Residents of Transdniestria, a sliver of territory run by pro-Russian separatists along Moldova’s border with Ukraine, were plunged into crisis on January 1 when shipments of Russian natural gas were halted, leading to widespread power cuts.
The delivery of gas “was made possible by Russian credit and functional support,” Transdniestrian leader Vadim Krasnoselsky wrote on Telegram, without providing further details.
Moldovan Prime Minister Dorin Recean said his country would not block the gas flows to Transndniestria under an arrangement involving Hungary’s MET Gas and Energy Marketing AG.
There was no immediate comment from Russia, which has blamed the crisis on Moldova’s pro-European government. Moscow has troops stationed in the breakaway territory, which it supported with gas supplies until transit via Ukraine stopped this year.
Neither Moldova nor Transdniestrian authorities have disclosed the origin of the gas involved in the new arrangement.
Recean said supplies of 3 million cubic metres of gas per day could start from February 13 and had so far only been agreed for 16 days.
He said Transdniestria rejected a European Union offer of 60 million euros to fund gas purchases on the grounds that it would have required consumers to gradually pay more for gas.
“The inhabitants of the Transdniestria region will continue to live in a state of unpredictability and worry about gas supply,” Recean said. “It’s a solution that doesn’t solve the problem long term.”

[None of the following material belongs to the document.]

DFT results

DFT (r2SCAN) run on tungsten titanium oxide (WTi3O8) (space group C2/m), +2% biaxial strain parallel to (001) finished: total magnetic moment per atom = 0.2 μB per atom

Moldova supplied the region with gas from February 1-10, buying it on European markets and using part of a 30 million euro grant from the European Union.
Russian gas flows to Transdniestria via Ukraine stopped at the start of January when Kyiv refused to extend a transit agreement.
Moldova said Moscow should send the gas through other routes, such as one across the Balkans. Russia’s Gazprom then halted exports to Transdniestria, citing an unpaid debt held by Moldova, which Chisinau does not recognise.
Transdniestria, which broke free from Moldova’s control after a short war in the 1990s, had benefited for decades from cheap Russian gas used to heat homes and produce electricity sold to the rest of Moldova.